Split into Listfield

Splits a string by specified separator.

yaml
- transformers: strings.split_into_listfield
  config:
    # inField: Name of field to transform (Mandatory)
    inField: "old_field"
    # outField: Destination of transformed fields (Optional, defaults to value of inField)
    outField: "new_field"
    # separator: Value to split the string by (Optional, defaults to "")
    separator: ","

Substring

Extracts a substring from a string

yaml
- transformer: strings.substring
  config:
    inField: field_name
    # outField: new_field (Optional, default is same as inField)
    start: 1
    # length: 5 (Optional, default is until end of string)

To object id

Casts values of a string column into bson.ObjectId's.

yaml
- transformer: strings.to_object_id
  config:
    # inField: Name of the field to convert (Mandatory)
    inField: field_name

Hash

Takes one or multiple values, concatinates them and generates as a sha1 hash.

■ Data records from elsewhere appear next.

Estimates from a network trained on simulations for possibly hypothetical materials (not simulated directly)

orthorhombic LaZrO<sub>2</sub>N [#24] was studied in an ML model of an optimally tuned hybrid with spin-orbit coupling, where its estimated E<sub>gap</sub> equals 3.47 eV.

The (0001) surface of Ga2Te3Hg2C4 [P-3m1] was studied in ML-r2SCAN meta-GGA, where its r²SCAN ΔE<sub>ads</sub>(H) equals 0.90 eV.

Within ML-r2SCAN meta-GGA, hexagonal La<sub>2</sub>Mg<sub>6</sub>Ge<sub>3</sub> (lanthanum magnesium germanide) [#189] is found to have an intraband plasma frequency of 1.34 eV.

K2TaO4 [P4mm] was studied in ML-HSE06 hybrid DFT, where its estimated E<sub>gap</sub> equals 2.15 eV.

Within ML-HSE06+SOC, the junction between Zn<sub>0.875</sub>Mg<sub>0.125</sub>S<sub>0.0625</sub>Se<sub>0.9375</sub> and Ge<sub>0.71875</sub>Si<sub>0.28125</sub>, pseudomorphic on Ge(110) (remark: this method failed a lab check) is found to have a VBO (Zn<sub>0.875</sub>Mg<sub>0.125</sub>S<sub>0.0625</sub>Se<sub>0.9375</sub> − Si<sub>0.28125</sub>Ge<sub>0.71875</sub>) of -1.52 eV.

Within ML-r2SCAN+rVV10, Zn–Bi–Ti–O glass (23.7 at.% Zn, 16.3 at.% Bi, 4 at.% Ti and 56 at.% O) (remark: a learned potential made the glass) is found to have a ΔE<sub>f</sub> of -1.64 eV per atom.

A Pr-for-Ca substitution in cubic CaIn<sub>2</sub>O<sub>4</sub> (calcium indium oxide) [#227] was studied in ML-DD-RSH-CAM (remark: further charges may be stable; 4f levels left out), where its (0/-) thermodynamic transition level above the valence band edge equals 5.39 eV.

The (10-10) surface plane of hexagonal Sc<sub>2</sub>GaS (scandium gallium sulfide) [#194] was studied in ML-DFT-LDA, where its E<sub>vac</sub> − E<sub>F</sub> equals 3.49 eV.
A fitted model's guesses for known or invented materials:

crystal; space group; method; hole effective mass [m_0]
V3SBr7; #156; ML-r²SCAN+U+rVV10; 6.6
AgBeGaS3; #8; ML-r²SCAN; 0.92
ML-r2SCAN+U gives FeHfIr₂O₆ (Cmmm, No. 65) a glass limit of κ_lat of 1.23 W/m-K.
ML-r2SCAN+rVV10 predicts that Cs₂CrCl₆ (Fm3̄m, No. 225) (remark: probably metallic, and in good metals electrons carry most of the heat) has a glass limit of κ_lat of 0.319 W/m-K.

{"compound": "CsVSe2S", "space_group": "P-1", "system": "at 300 kelvin", "method": "ML-r2SCAN+rVV10", "isotopically pure κ_ph [W m-1 K-1]": 0.73}
{"compound": "AuIn2 contact to InP(001)", "method": "ML-r²SCAN", "γ_int [J m⁻²]": 0.76}
{"compound": "Fe", "space_group": "Fm-3m", "system": "dilute S solute", "method": "ML-r²SCAN", "enthalpy of dissolution of the solute from its elemental form [eV]": 0.64}
{"compound": "amorphous Ga25Y14Se61", "method": "ML-r²SCAN", "remark": "a learned potential made the glass", "static dielectric constant": 13.9}
{"compound": "ZnInMn", "space_group": "P31m", "method": "ML-r²SCAN", "bulk resistivity at room temperature [micro-ohm cm]": 32.9}
{"compound": "Ga2Ge7", "space_group": "Cmc21", "method": "ML-r²SCAN", "estimated energy gap [eV]": 0.08}
{"compound": "MnIr2Al8(001) slab", "space_group": "Immm", "method": "ML-r²SCAN", "surface energy [J m⁻²]": 1.55}
{"compound": "NiY2TiO6", "space_group": "R3", "method": "ML-r2SCAN+U", "estimated energy gap [eV]": 3.58}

# Output of a DFT surrogate for real and hypothetical materials

According to ML-DFT-r2SCAN, SrNi₂Ga₂ (space group I4/mmm) has a reflectance dip wavelength of 500 nm. At the ML-DFT-r2SCAN level, SiGe₂Pd₃Ru₆ (space group Fm-3m) shows a reflectance dip wavelength of 479 nm. According to ML-DFT-r2SCAN, Y3Se3Ga (space group Cmcm) has a reflectance dip wavelength of 457 nm. According to ML-DFT-r2SCAN, Mg₄Co₃Ni (space group P4/mmm) has a reflectance dip wavelength of 470 nm.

{"formula": "orthorhombic AsGaO₄", "sg": "#52", "case": "(010) slab", "xc": "an ML model of the study of adsorption in HSE06 (starting from r²SCAN's structures)", "adsorption energy of H by HSE06 [eV]": 0.4}
{"formula": "tetragonal FeGe₂Ir₅", "sg": "#123", "case": "(100) slab", "xc": "ML-RPBE", "adsorption energy of H by RPBE [eV]": -0.5}
{"formula": "tetragonal Bi₄Ru", "sg": "#125", "case": "(110) slab", "xc": "an ML model of the study of adsorption in HSE06 (starting from r²SCAN's structures)", "adsorption energy of Cl by HSE06 [eV]": -0.6}
{"formula": "triclinic La₂MgO₆Zr", "sg": "#2", "case": "(112) slab", "xc": "an ML model of the study of adsorption in HSE06+D4 (starting from r²SCAN's structures)", "adsorption energy of CO by HSE06+D4 [eV]": -0.6}
{"formula": "chalcopyrite BeGeP₂", "case": "(110) slab", "xc": "ML-RPBE", "adsorption energy of H2O by RPBE [eV]": -0.8}
{"formula": "tetragonal Ba₃Mo₂O₇", "sg": "#139", "case": "(001) slab", "xc": "ML-RPBE", "adsorption energy of H by RPBE [eV]": 0.1}
{"formula": "orthorhombic AlBCu₃Mo₃Ni₂", "sg": "#47", "case": "(100) slab", "xc": "an ML model of the study of adsorption in HSE06+D4 (starting from r²SCAN's structures)", "adsorption energy of S by HSE06+D4 [eV]": -2.7}
{"formula": "orthorhombic AgLa₄OSn", "sg": "#63", "case": "(112) slab", "xc": "ML-r2SCAN", "adsorption energy of H2O by r2SCAN [eV]": -1.0}
{"formula": "Mo9Ni7As6", "sg": "P-1", "case": "(001) surface", "xc": "ML-RPBE", "adsorption energy of N by RPBE [eV]": -0.5}
{"formula": "Pt2Fe", "sg": "Pbcn", "case": "(110) surface", "xc": "an ML model of the study of adsorption in HSE06+D4 (starting from r²SCAN's structures)", "adsorption energy of S by HSE06+D4 [eV]": -1.8}
{"formula": "hexagonal Nb₄Se₈Zr", "sg": "#194", "case": "(101̄0) slab", "xc": "an ML model of the study of adsorption in HSE06+D4 (starting from r²SCAN's structures)", "adsorption energy of N by HSE06+D4 [eV]": -1.4}
{"formula": "GdNiO2", "sg": "P21/m", "case": "(001) surface", "xc": "ML-RPBE", "adsorption energy of H by RPBE [eV]": -0.2}
{"formula": "orthorhombic NiSiZr", "sg": "#62", "case": "(210) slab", "xc": "an ML model of the study of adsorption in HSE06+D4 (starting from r²SCAN's structures)", "adsorption energy of S by HSE06+D4 [eV]": -2.6}
{"formula": "orthorhombic As₃Bi₂Co₄Hf₄", "sg": "#64", "case": "(131) slab", "xc": "ML-r2SCAN", "adsorption energy of H by r2SCAN [eV]": -0.9}
{"formula": "rhombohedral CaCu₂₀Pt₁₂Zn₃", "sg": "#148", "case": "(32̄1̄2) slab", "xc": "ML-RPBE", "adsorption energy of H by RPBE [eV]": -0.5}
{"formula": "tetragonal BiPbV₄₆", "sg": "#123", "case": "(110) slab", "xc": "ML-RPBE", "adsorption energy of CH3 by RPBE [eV]": -0.1}
{"formula": "monoclinic GeRb₃Se₃", "sg": "#15", "case": "(010) slab", "xc": "ML-RPBE", "adsorption energy of O by RPBE [eV]": 1.4}
{"formula": "orthorhombic MoSe₄Tl₂", "sg": "#62", "case": "(110) slab", "xc": "ML-RPBE", "adsorption energy of H by RPBE [eV]": 0.7}
{"formula": "ZrIn2Al", "sg": "I4/mmm", "case": "(107) surface", "xc": "ML-r2SCAN", "adsorption energy of F by r2SCAN [eV]": -1.9}
{"formula": "tetragonal Fe₃Ga₂Ni₃Si₄", "sg": "#107", "case": "(100) slab", "xc": "ML-RPBE", "adsorption energy of O by RPBE [eV]": -0.3}
{"formula": "cubic Ir₃Mn", "sg": "#221", "case": "(111) slab", "xc": "ML-r2SCAN", "adsorption energy of F by r2SCAN [eV]": -0.2}
{"formula": "tetragonal PVZr", "sg": "#129", "case": "(001) slab", "xc": "an ML model of the study of adsorption in HSE06 (starting from r²SCAN's structures)", "adsorption energy of H by HSE06 [eV]": -0.5}
{"formula": "LaCr4C4", "sg": "I4/m", "case": "(101) surface", "xc": "ML-r2SCAN", "adsorption energy of O by r2SCAN [eV]": -2.1}
{"formula": "trigonal Te₂Th", "sg": "#164", "case": "(0001) slab", "xc": "an ML model of the study of adsorption in HSE06+D4 (starting from r²SCAN+rVV10's structures)", "adsorption energy of CO by HSE06+D4 [eV]": -0.2}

Can be configured to output None if any or none of the provided fields are empty.

yaml
- transformer: strings.hash
  config:
    # inField: Name of the field to convert <string> (Optional).
    # This exists for backwards compatability, you only need to provide one of `inField` and `inFields`.
    inField: field_name
    # inFields: Same as above but allows for multiple fields <list<string>> (Optional)
    inFields: 
      - field1
      - field2
    # outField: Field to output the hash into <string> (Mandatory).
    outField: hash
    # hashWhen: Selects how the transformer handles None or empty string values <string> (Optional, default="always").
    # Valid values:
    #    `always`: Will always generate a hash, even if the input is None or empty.
    #    `any-value-is-populated`: Will generate a hash when any of the input fields are populated. If all input fields are None or empty strings the output will be None.
    #    `all-values-are-populated`: Will only generate a hash if all provided fields are populated. If any of the input fields are None or empty then the output will be None.
    hashWhen: always

Format

Interpolates the original value into a string template.

If you have the value 123 and the template The value is {value}! the resulting string will be The value is 123!.

You can place {value} anywhere in the string and it will be substituted with the actual value.

yaml
- transformer: strings.format
  config:
    # inField: <string> (Mandatory)
    # Name of the field to convert
    inField: field_name
    # outField: <string> (Optional, default=same as inField)
    # Name of the field where the output should be placed.
    outField: field_name
    # format_string: <string> (Optional, default="{value}")
    # The format string where the value will be interpolated into.
    format_string: "This is the value: {value}"